1) Corporate Manslaughter
The courts have accepted that it is possible for a company to be guilty of manslaughter by an unlawful act or gross negligence (R v P and O European Ferries (Dover) Ltd [1990]. However, because criminal acts require not just the actus rea (the act) but also the mens rea (guilty mind), it has been difficult to bring successful prosecutions against companies. Effectively this has meant that an individual has had to be identified as being the ‘controlling mind’ of the company. While this approach worked with small companies which were owned and operated by one person, it resulted in failure when applied to larger companies because the controlling mind could not be identified, even if it was a general failing of policy or procedures within the company which led to the death. To remedy this situation the Corporate Manslaughter and Corporate Homicide Act 2007 was passed. Now under s 1 of the Act the offence of Corporate Manslaughter is committed by a company if the way in which its activities are managed or organised: (a) causes a person’s death; and (b) amounts to a gross breach of a relevant duty of care owed by the company to that person.

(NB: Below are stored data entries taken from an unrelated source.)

Q: What does PBEsol give for Ti2PdAl8 [P4/mmm]?
A: The density of states within about 0.4 eV of the Fermi level is 0.496 states/eV per atom.

Q: What does PET-OMAD-S (machine-learned potential) give for GaAl2PAs2 [Immm]?
A: The volume is 17.5 Å³ per atom.

Task: estimate the HSE06 result for a (100)-oriented CsSrBi surface [P4/nmm] (film thickness 11.4 Å).
Answer: surface energy 0.34 J/m²

Q: What does PET-MAD-S 1.6 (machine-learned potential) give for La2Pt6Zn [P-3m1]?
A: The lowest optical phonon at the zone centre (negative if imaginary) is 59.57 cm⁻¹.

Task: estimate the r2SCAN+D3(BJ) result for S substituting for Se (3-fold site) in Sb3Se4 [R-3m] (1 in 16).
Answer: density of states within about 0.4 eV of the Fermi level 0.390 states/eV per atom

Q: What does HSE06 give for a (010)-oriented CdZn4Te5 surface [Cm] (film thickness 4.3 Å)?
A: The electron affinity is 2.80 eV.

Q: What does HISS give for the (110) surface plane of Cs2RuCl6 (cesium hexachlororuthenate) [Fm-3m] (film thickness 14.3 Å)?
A: The net moment is 0.22 μB per atom.

Q: What does HSE06 give for a (100)-oriented RbK2H2F surface [I4/mmm] (film thickness 7.9 Å)?
A: The computed smallest direct gap is 3.423 eV.

Q: What does HSE06 give for a neutral Ni vacancy (site 4 of 4) in Ir3PtNi4Si8 [Pm] (32-atom cell, from the pure elements) (remark: doubtful: it includes the strain energy of another functional's geometry)?
A: The defect formation energy is 2.25 eV.

Q: What does PET-OMat-S (machine-learned potential) give for TiV2Ir [F-43m]?
A: The longitudinal speed of sound in a polycrystal is 5.495 km/s, the transverse speed of sound in a polycrystal is 2.759 km/s and the elastic Debye temperature is 381.4 K.

Q: What does MACE-MPA-0 (machine-learned potential) give for Nb2Co3Sn [P63/mmc]?
A: The energy of formation is -0.10 eV per atom.

Task: estimate the PBEsol result for a neutral Cu vacancy in RhCuZn6 [Pmm2] (32-atom host supercell, chemical potentials taken from the elemental phases).
Answer: defect formation energy 0.69 eV

Task: estimate the TPSS result for a Br atom occupying a Te lattice site (next to 6 Sn) in PbSnSeTe [R-3m] (site fraction 1/8) (remark: doubtful: it includes the strain energy of another functional's geometry).
Answer: substitution energy -0.03 eV

Task: estimate the r²SCAN result for a (100)-oriented Pd5Cu2Sb surface [I4/mmm] (film thickness 8.1 Å).
Answer: mean distance to the nearest neighbour 2.592 Å, distance between the film's outermost nuclei 6.069 Å and shortest distance between two atoms 2.527 Å

Task: estimate the r²SCAN result for RuCoCu2 [P4/mmm].
Answer: density of states within about 0.2 eV of the Fermi level 0.661 states/eV per atom, mean Fermi velocity 3.830 10⁵ m/s, spin polarisation near the Fermi level 7.99 % and largest spin moment on one atom 2.028 μB

Q: What does WC give for a (100)-oriented Ba2HgSbBi surface [Cmc21] (film thickness 7.4 Å) (remark: doubtful: it includes the strain energy of another functional's geometry)?
A: The surface energy is 0.59 J/m².

Task: estimate the DD-r2SCANH result for Zr substituting for La (site 1 of 2) in La2TaNbO8 [P2] (1 in 4).
Answer: computed widest gap near the Fermi level 3.052 eV, computed gap between filled and empty levels 2.234 eV, net spin moment of the cell 1 μB and largest spin moment on one atom 0.752 μB

Task: estimate the HSE06 result for RbPt2Se3 [R-3m].
Answer: computed widest gap near the Fermi level 1.727 eV and computed gap between filled and empty levels 1.727 eV

Q: What does r2SCAN+D3(BJ)-ATM give for a neutral Cu vacancy in Sr2CaCu2 [P4/mbm] (30-atom host supercell, chemical potentials taken from the elemental phases)?
A: The defect formation energy is 0.33 eV.

Task: estimate the PBEsol result for a (010)-oriented Cu2ZnSiSSe3 surface [Cm] (film thickness 7.7 Å).
Answer: computed smallest direct gap 1.363 eV

Task: estimate the HLE17 result for a (11-20)-oriented SrAuBi surface [P-6m2] (film thickness 7.2 Å) (remark: doubtful).
Answer: work function 3.97 eV

Task: estimate the r²SCAN result for a (010)-oriented ZrSSe surface [Pnma] (film thickness 3.8 Å).
Answer: electron affinity 4.53 eV

Q: What does PET-MAD-S 1.6 (machine-learned potential) give for Sn2Ge2SeS5 [P21] (remark: doubtful: it includes the strain energy of another functional's geometry)?
A: The energy of mixing from SnGeSe3 and SnGeS3 in the P21/c structure is 3.375 meV/atom.

Q: What does HISS give for a neutral Cu-on-Pt antisite in Pt2NiCu5 [Pmmm] (32-atom supercell)?
A: The density of states within about 0.4 eV of the Fermi level is 0.333 states/eV per atom.

Q: What does PBEsol give for a (110)-oriented VMo3 surface [Fm-3m] (film thickness 4.4 Å)?
A: The work function is 4.59 eV.

Q: What does OFR2 give for TaPtSi [Pnma] (remark: doubtful: it includes the strain energy of another functional's geometry)?
A: The energy of formation is -0.70 eV per atom.

Q: What does PBEsol give for a Mg atom occupying a Ta lattice site in TaSi2 (tantalum disilicide) [P3212] (site fraction 1/9)?
A: The density of states within about 0.4 eV of the Fermi level is 0.281 states/eV per atom.

Q: What does PBEsol give for a (110)-oriented LaSc5Al4 surface [P4/mmm] (film thickness 9.5 Å)?
A: The computed band gap is 0.00 eV.

Task: estimate the PBEsol result for Cu5Sn [R32].
Answer: energy of formation 0.01 eV per atom

Task: estimate the AM05 result for a freestanding sheet of Ta5Se2.
Answer: density of states within about 0.4 eV of the Fermi level 0.646 states/eV per atom

Q: What does LDA give for a neutral S vacancy (site 1 of 4) in Zr2NbMoS8 [Imm2] (24-atom supercell)?
A: The density of states within about 0.4 eV of the Fermi level is 0.449 states/eV per atom.

Q: What does HSE06 give for a neutral Al vacancy (site 4 of 6) in Al8As3Sb5 [Pm] (64-atom cell, from the pure elements) (remark: doubtful: it includes the strain energy of another functional's geometry)?
A: The defect formation energy is 3.58 eV.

This still remains a complex and difficult offence to establish as ‘gross beach’ is defined in s 1(4)(b) as conduct falling fall below what could be reasonably expected of the company in the circumstances. Additionally, a company is only guilty of the offence if the way that its activities are managed or organised by its senior management is a substantial part of the breach of duty. S 1(4)(c) defines senior management as persons who play significant roles in making decisions about how the company’s activities are run or do the actual managing or organising of those activities.
If a company is found guilty of the offence, then the punishment is a fine, which may be accompanied by an order to take steps to remedy the breach of duty which caused the death.
2) Corporate Governance
Corporate governance is defined as "the system by which companies are directed and controlled". Corporate governance goes beyond the legal obligations of directors and includes the idea of accountability of directors to shareholders.
There were a series of reports during the 1990s ( Cadbury, Greenbury, and Hampel), which focused on how plcs were being run. The result of these investigations was the Combined Code on corporate governance. The Code covers the responsibilities of the directors and the board as a whole and the responsibilities of the shareholders.
There have been further reviews of the area (Turnbull, Higgs and Tyson). These reports have examined the role and effectiveness of the non executive directors and investigated how the pool of talent can be expanded. The Combined Code has been revised to take not account the findings of the late reports.